* [Directions]:
In the text passage below on heat conduction, what name is given to the fall of temperature per unit length? Please answer in a few words.

━━ Text passage ━━

What is meant by variable state in conduction?
Answer:
When one end of a rod of a conductor is heated then temperature of the different parts of the rod go on increasing slowly. This state is called variable state of temperature.

Question 40.
What is meant by steady-state?
Answer:
When one end of a conductor is heated then initially the temperature of its different parts go on increasing slowly but a stage comes when the temperature of each part of the conductor becomes constant, though the temperature of different parts are different. This state of temperature is called steady state.

Question 41.
What is temperature gradient? What type of quantity is it? Write the unit.
Answer:
Temperature gradient: Fall of temperature per unit length is called temperature gradient.
Let temperature of two surfaces of a conductor at distances x and x + Δx are θ and θ- Δ θ.
∴ Temperature gradient = \( \frac{(\theta-\Delta \theta)-\theta}{(x+\Delta x)-x}\)

━━━
━━ Given data ━━

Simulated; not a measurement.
{"material": "amorphous SiO₂/largely crystalline HfO₂ with an oxide layer of 75% Ga and 25% Nb", "family": "dipole layers between amorphous silica and largely crystalline hafnia", "design": {"dopant": "Nb", "codopant": "Ga", "share": 75}, "added_cations_1e14_per_cm2": {"Ga": 5.44, "Nb": 1.81}, "method": "Learned potentials made this structure. NEP89 quenched the two films, and PET-MAD relaxed them, and then, with every mass set to 25 u, melted the middle of the stack at 5000 K, held it at 3200 K for 4.5 ps, cooled it to 1400 K in 9 ps and then to 100 K, and relaxed it. r²SCAN at 500 eV (PAW, Γ point, dipole correction) then relaxed it for up to 12 steps, towards 0.12 eV/Å. Atoms tagged 0 stayed where the potentials put them, and those tagged 2 moved as one body. The undoped stacks' and crystalline oxides' values were calculated beforehand in the DFT code, with the same PAW files. A threshold shift is the vacuum step of a blank, which is the same stack with a layer of HfO₂, less this stack's.", "check_against_measurements": "This method missed its check: for six elements, differences between mean shifts were 0.32 V off, where 0.25 was allowed and predicting no change gives 0.44. That supports a large change's direction, and not its size. The other quantities are unchecked. No measured shift was compared for Ga. No measured shift was compared for Nb.", "limits": "There is no silicon channel, gate metal or fixed charge, and the layer was put at the interface by hand. The potentials have no explicit long-range electrostatics. PET-MAD's energies favour large dipoles more than r²SCAN's do, so it probably exaggerates differences between layers. The slab's free faces can set its gap. The melt's height is fixed by an assumed volume for each oxide, which the added thickness mostly repeats.", "note": "This is one small glass. Its step scatters from glass to glass by 0.6 to 1.2 V, depending on the layer, so only the mean of many is a prediction. A state's shares are as the DFT code divides it among the atoms, and another division would give other shares.", "zero_of_the_shifts": "The blank only adds HfO₂ to HfO₂, which should shift nothing, yet its vacuum step lies 0.26 ± 0.05 V from that of the stack with no layer, for an unknown cause. So the zero of these shifts is unsure by about that much, and those from the blank were mostly more negative than the measured ones.", "threshold_shift_of_all_cells_V": {"mean": 0.107, "standard_error": 0.062, "cells": 126, "mean_from_the_stack_with_no_layer": 0.369}, "r2SCAN": {"vacuum_step_hafnia_less_silica_eV": -0.884, "slab_gap_eV": 3.465, "highest_filled_state_shares": {"O": 0.95, "Si": 0.0, "Hf": 0.05, "Ga": 0.0, "Nb": 0.0}, "lowest_empty_state_shares": {"O": 0.33, "Si": 0.0, "Hf": 0.04, "Ga": 0.04, "Nb": 0.59}, "threshold_shift_V": -0.957, "largest_force_left_eV_per_angstrom": 0.572, "dopants": {"Ga": {"effective_coordination_number": 3.98, "oxygen_bond_angstrom": 1.855, "share_of_its_oxygens_on_Si": 0.21, "share_of_its_oxygens_on_Hf": 0.58}, "Nb": {"effective_coordination_number": 4.39, "oxygen_bond_angstrom": 1.908, "share_of_its_oxygens_on_Si": 0.11, "share_of_its_oxygens_on_Hf": 0.44}}, "Si_O_Si_bridges": 45, "oxygens_on_one_Si": 6, "O_O_bonds": 0}, "structure_from_the_learned_potentials": {"cell_angstrom": [10.5, 10.5, 29.0], "elements": "O Si O Si O O Si Si O Si O Si O O O O Si O O O O Si Si O O O Si O O O O O Si O O O O Si O O O O Si O O Si Si Si O O O Si O O Si O O O O O O Si Si O O O O O Si Si Si Si O Hf O O Hf O O O Hf Hf O O O Hf O Hf O Hf O O Hf O O O O Hf O O O O O Hf Hf O O Hf Hf O O Hf Hf O Hf O O Hf O O O O O O O O Hf O Hf O Hf O O O O O O Hf O O O Hf Hf Hf O Ga Ga O O O Ga Ga O O O O O Nb O O O Ga O Ga Nb O", "tags": "0011100001111100010101111001100101010111011010111111001101100000000000111122222221121211112122221211111121212222222221211112222111221212111121111111111111111111111111", "positions_angstrom": [[10.264, 2.8, 5.472], [2.263, 7.018, 7.016], [4.753, 5.457, 12.668], [8.744, 0.188, 11.347], [3.93, 8.589, 10.35], [3.798, 2.827, 8.261], [10.419, 5.594, 7.512], [8.931, 3.667, 5.98], [3.517, 6.931, 6.013], [5.553, 6.732, 13.18], [5.678, 1.942, 9.804], [4.185, 2.611, 9.82], [7.894, 4.229, 11.711], [3.454, 10.258, 12.45], [2.628, 7.058, 8.597], [5.298, 7.05, 7.837], [6.586, 6.3, 8.429], [8.49, 9.456, 12.379], [7.691, 7.498, 8.494], [8.882, 6.432, 10.612], [1.378, 5.684, 6.833], [0.6, 2.367, 13.714], [4.495, 9.299, 11.682], [9.286, 2.717, 10.084], [10.349, 0.243, 10.912], [4.754, 1.205, 6.32], [3.985, 2.627, 6.657], [7.827, 0.316, 9.983], [1.537, 1.524, 12.709], [5.816, 10.239, 8.29], [1.142, 0.468, 6.102], [6.044, 8.286, 17.704], [9.658, 3.0, 8.542], [4.957, 8.176, 12.782], [2.437, 2.69, 6.108], [1.485, 3.411, 14.667], [10.167, 6.987, 8.288], [7.559, 5.729, 11.218], [4.043, 4.027, 10.588], [5.715, 10.148, 11.084], [7.506, 3.908, 5.194], [1.375, 8.458, 10.585], [6.236, 0.404, 9.739], [3.308, 9.922, 7.412], [10.12, 3.304, 12.778], [5.055, 7.336, 6.25], [0.391, 9.564, 9.934], [9.046, 7.412, 9.342], [6.471, 5.752, 9.98], [8.393, 1.559, 12.172], [9.444, 8.872, 9.76], [3.489, 5.042, 11.718], [1.452, 8.335, 6.508], [1.031, 9.946, 8.508], [2.674, 7.618, 10.098], [3.193, 1.588, 10.606], [5.306, 8.948, 6.026], [2.89, 6.344, 11.013], [7.043, 6.607, 12.519], [5.923, 6.235, 5.384], [10.247, 4.506, 8.694], [1.723, 9.815, 7.087], [6.281, 4.722, 5.956], [6.855, 5.044, 7.445], [4.933, 3.802, 6.028], [8.547, 2.899, 7.363], [9.44, 5.187, 6.29], [0.447, 2.175, 7.957], [0.943, 2.064, 6.387], [4.836, 10.209, 6.984], [3.065, 1.33, 12.225], [8.942, 2.994, 11.665], [3.857, 2.59, 19.477], [0.528, 9.119, 18.445], [0.608, 6.402, 23.742], [0.603, 8.844, 23.804], [9.358, 2.456, 23.381], [2.354, 6.451, 21.784], [4.104, 6.401, 23.741], [2.355, 1.203, 21.8], [2.354, 7.697, 23.373], [1.352, 0.884, 16.239], [7.596, 5.204, 20.17], [9.354, 9.176, 21.991], [7.514, 4.807, 16.116], [5.857, 2.456, 23.381], [4.093, 0.145, 20.125], [5.764, 1.667, 19.691], [2.0, 7.632, 17.93], [2.336, 6.488, 19.61], [5.852, 6.455, 21.783], [7.615, 2.553, 19.918], [0.607, 5.038, 22.266], [2.355, 3.921, 21.984], [7.606, 8.844, 23.806], [0.605, 3.6, 23.8], [0.48, 7.747, 19.895], [9.355, 7.699, 23.374], [7.679, 0.067, 20.156], [4.203, 5.347, 20.098], [3.915, 8.884, 16.358], [7.542, 7.943, 19.926], [2.365, 10.316, 18.22], [9.209, 6.652, 19.65], [4.105, 10.29, 22.282], [0.577, 10.492, 20.09], [9.358, 6.451, 21.787], [0.618, 3.873, 18.556], [7.606, 10.292, 22.284], [5.857, 3.926, 21.986], [7.606, 1.158, 23.759], [2.356, 2.453, 23.382], [0.605, 10.29, 22.282], [9.359, 3.922, 21.982], [7.608, 5.038, 22.263], [0.608, 1.156, 23.758], [4.103, 8.842, 23.802], [9.344, 1.414, 19.7], [4.106, 1.156, 23.757], [9.66, 5.275, 18.14], [10.314, 5.526, 15.691], [8.483, 7.556, 15.109], [2.389, 4.868, 18.287], [5.856, 9.18, 21.994], [7.609, 3.6, 23.796], [5.856, 1.207, 21.8], [5.854, 7.698, 23.373], [9.284, 7.939, 17.862], [7.641, 9.39, 18.531], [9.371, 10.476, 18.174], [4.105, 5.037, 22.265], [2.354, 9.176, 21.991], [5.024, 5.734, 17.704], [9.356, 1.202, 21.801], [4.165, 7.851, 19.583], [7.603, 6.403, 23.737], [6.634, 9.55, 14.944], [2.261, 1.325, 19.659], [0.639, 5.266, 20.143], [5.888, 3.285, 18.274], [4.104, 3.599, 23.798], [7.747, 4.04, 18.432], [4.251, 9.435, 18.399], [5.891, 6.645, 19.421], [0.6, 2.569, 20.089], [5.597, 8.392, 15.824], [3.433, 2.846, 14.703], [7.512, 6.186, 18.088], [5.917, 0.207, 18.283], [2.248, 6.796, 14.883], [4.159, 4.192, 18.478], [5.643, 5.138, 16.044], [4.353, 3.928, 15.79], [0.041, 6.345, 13.057], [0.935, 9.378, 16.294], [5.61, 6.711, 14.858], [3.011, 1.208, 15.438], [8.808, 6.29, 16.421], [2.327, 4.65, 12.739], [10.498, 1.37, 14.837], [1.543, 2.194, 17.781], [2.262, 8.077, 16.126], [3.996, 2.366, 13.038], [7.966, 8.901, 13.956], [1.136, 5.509, 14.064], [9.34, 2.8, 18.127]]}, "structure_after_r2SCAN": {"cell_angstrom": [10.5, 10.5, 29.0], "elements": "O Si O Si O O Si Si O Si O Si O O O O Si O O O O Si Si O O O Si O O O O O Si O O O O Si O O O O Si O O Si Si Si O O O Si O O Si O O O O O O Si Si O O O O O Si Si Si Si O Hf O O Hf O O O Hf Hf O O O Hf O Hf O Hf O O Hf O O O O Hf O O O O O Hf Hf O O Hf Hf O O Hf Hf O Hf O O Hf O O O O O O O O Hf O Hf O Hf O O O O O O Hf O O O Hf Hf Hf O Ga Ga O O O Ga Ga O O O O O Nb O O O Ga O Ga Nb O", "tags": "0011100001111100010101111001100101010111011010111111001101100000000000111122222221121211112122221211111121212222222221211112222111221212111121111111111111111111111111", "positions_angstrom": [[10.264, 2.8, 5.472], [2.263, 7.018, 7.016], [4.666, 5.499, 12.561], [8.738, 0.144, 11.341], [4.066, 8.352, 10.392], [3.798, 2.827, 8.261], [10.419, 5.594, 7.512], [8.931, 3.667, 5.98], [3.517, 6.931, 6.013], [5.575, 6.693, 13.058], [5.786, 1.964, 9.75], [4.272, 2.58, 9.773], [7.85, 4.151, 11.681], [3.42, 10.136, 12.32], [2.628, 7.058, 8.597], [5.298, 7.05, 7.837], [6.586, 6.3, 8.429], [8.44, 9.452, 12.41], [7.691, 7.498, 8.494], [8.879, 6.312, 10.534], [1.378, 5.684, 6.833], [0.615, 2.211, 13.501], [4.559, 9.236, 11.642], [9.256, 2.667, 10.049], [10.34, 0.216, 10.92], [4.754, 1.205, 6.32], [3.985, 2.627, 6.657], [7.858, 0.235, 9.953], [1.592, 1.48, 12.458], [5.816, 10.239, 8.29], [1.142, 0.468, 6.102], [5.8, 8.023, 17.448], [9.658, 3.0, 8.542], [5.099, 8.221, 12.819], [2.437, 2.69, 6.108], [1.486, 3.169, 14.53], [10.167, 6.987, 8.288], [7.553, 5.637, 11.144], [4.122, 3.992, 10.528], [5.708, 10.164, 11.038], [7.506, 3.908, 5.194], [1.484, 8.52, 10.592], [6.275, 0.405, 9.709], [3.308, 9.922, 7.412], [10.149, 3.24, 12.651], [5.055, 7.336, 6.25], [0.421, 9.548, 9.947], [9.046, 7.376, 9.343], [6.447, 5.696, 9.938], [8.346, 1.521, 12.134], [9.496, 8.79, 9.856], [3.451, 4.959, 11.62], [1.452, 8.335, 6.508], [1.031, 9.946, 8.508], [2.691, 7.558, 10.11], [3.311, 1.479, 10.472], [5.306, 8.948, 6.026], [2.713, 6.226, 10.974], [7.029, 6.526, 12.395], [5.923, 6.235, 5.384], [10.247, 4.506, 8.694], [1.723, 9.815, 7.087], [6.281, 4.722, 5.956], [6.855, 5.044, 7.445], [4.933, 3.802, 6.028], [8.547, 2.899, 7.363], [9.44, 5.187, 6.29], [0.447, 2.175, 7.957], [0.943, 2.064, 6.387], [4.836, 10.209, 6.984], [3.128, 1.224, 12.075], [8.909, 2.939, 11.615], [3.752, 2.366, 18.93], [0.404, 8.898, 17.974], [0.484, 6.186, 23.248], [0.478, 8.628, 23.309], [9.233, 2.24, 22.886], [2.229, 6.236, 21.289], [3.979, 6.185, 23.246], [2.23, 0.988, 21.305], [2.229, 7.482, 22.878], [1.334, 0.64, 15.88], [7.469, 5.023, 19.672], [9.23, 8.96, 21.496], [7.446, 4.53, 15.628], [5.732, 2.24, 22.887], [3.943, -0.062, 19.655], [5.655, 1.431, 19.176], [2.11, 7.562, 17.545], [2.288, 6.243, 19.15], [5.727, 6.24, 21.288], [7.502, 2.341, 19.452], [0.482, 4.823, 21.771], [2.23, 3.706, 21.49], [7.481, 8.628, 23.311], [0.481, 3.385, 23.306], [0.367, 7.517, 19.381], [9.23, 7.484, 22.879], [7.542, -0.138, 19.608], [4.054, 5.096, 19.642], [3.868, 8.812, 15.883], [7.466, 7.753, 19.406], [2.207, 10.154, 17.738], [9.078, 6.476, 19.18], [3.98, 10.075, 21.787], [0.453, 10.274, 19.601], [9.233, 6.236, 21.292], [0.499, 3.681, 18.089], [7.482, 10.076, 21.789], [5.732, 3.711, 21.492], [7.482, 0.943, 23.264], [2.231, 2.238, 22.887], [0.48, 10.075, 21.788], [9.234, 3.706, 21.488], [7.484, 4.822, 21.768], [0.484, 0.941, 23.264], [3.979, 8.626, 23.307], [9.228, 1.184, 19.202], [3.982, 0.94, 23.263], [9.509, 5.059, 17.716], [10.26, 5.184, 15.334], [8.575, 7.29, 14.675], [2.257, 4.675, 17.774], [5.732, 8.964, 21.5], [7.484, 3.385, 23.302], [5.731, 0.992, 21.305], [5.73, 7.482, 22.878], [9.191, 7.698, 17.353], [7.496, 9.197, 17.953], [9.278, 10.258, 17.668], [3.98, 4.822, 21.77], [2.23, 8.961, 21.496], [4.883, 5.544, 17.345], [9.231, 0.987, 21.306], [4.034, 7.629, 19.298], [7.479, 6.188, 23.242], [7.006, 9.328, 15.366], [2.136, 1.148, 19.191], [0.555, 5.04, 19.664], [5.806, 3.046, 17.775], [3.98, 3.383, 23.303], [7.639, 3.801, 17.981], [4.037, 9.156, 18.033], [5.76, 6.44, 19.017], [0.474, 2.36, 19.619], [5.568, 8.273, 15.597], [3.397, 2.654, 14.508], [7.351, 5.982, 17.534], [5.723, -0.031, 17.794], [2.278, 6.527, 14.59], [4.013, 3.921, 17.847], [5.627, 4.961, 15.76], [4.262, 3.746, 15.638], [0.119, 6.198, 12.743], [0.849, 9.121, 15.818], [5.646, 6.603, 14.706], [3.01, 0.963, 15.121], [8.724, 6.012, 16.006], [2.342, 4.355, 12.581], [10.451, 1.119, 14.475], [1.449, 2.016, 17.338], [2.256, 7.917, 15.698], [4.105, 2.202, 12.896], [8.164, 8.908, 14.049], [1.089, 5.298, 13.815], [9.23, 2.578, 17.654]]}, "run_times": ["melt and quench of 2 cells with the learned potential PET-MAD, 64 runs (166 atoms): 2,062 to 4,913 s each on 4 vCPUs (AMD EPYC, Intel Xeon).", "r²SCAN relaxation, 128 runs (166 atoms): 105 to 1,262 s each on 16 vCPUs (AMD EPYC, Intel Xeon).", "HSE06 single point, 4 runs (166 atoms): 441 to 734 s each on 16 vCPUs (AMD EPYC)."]}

━━━

* [Solution to this task]:
Temperature gradient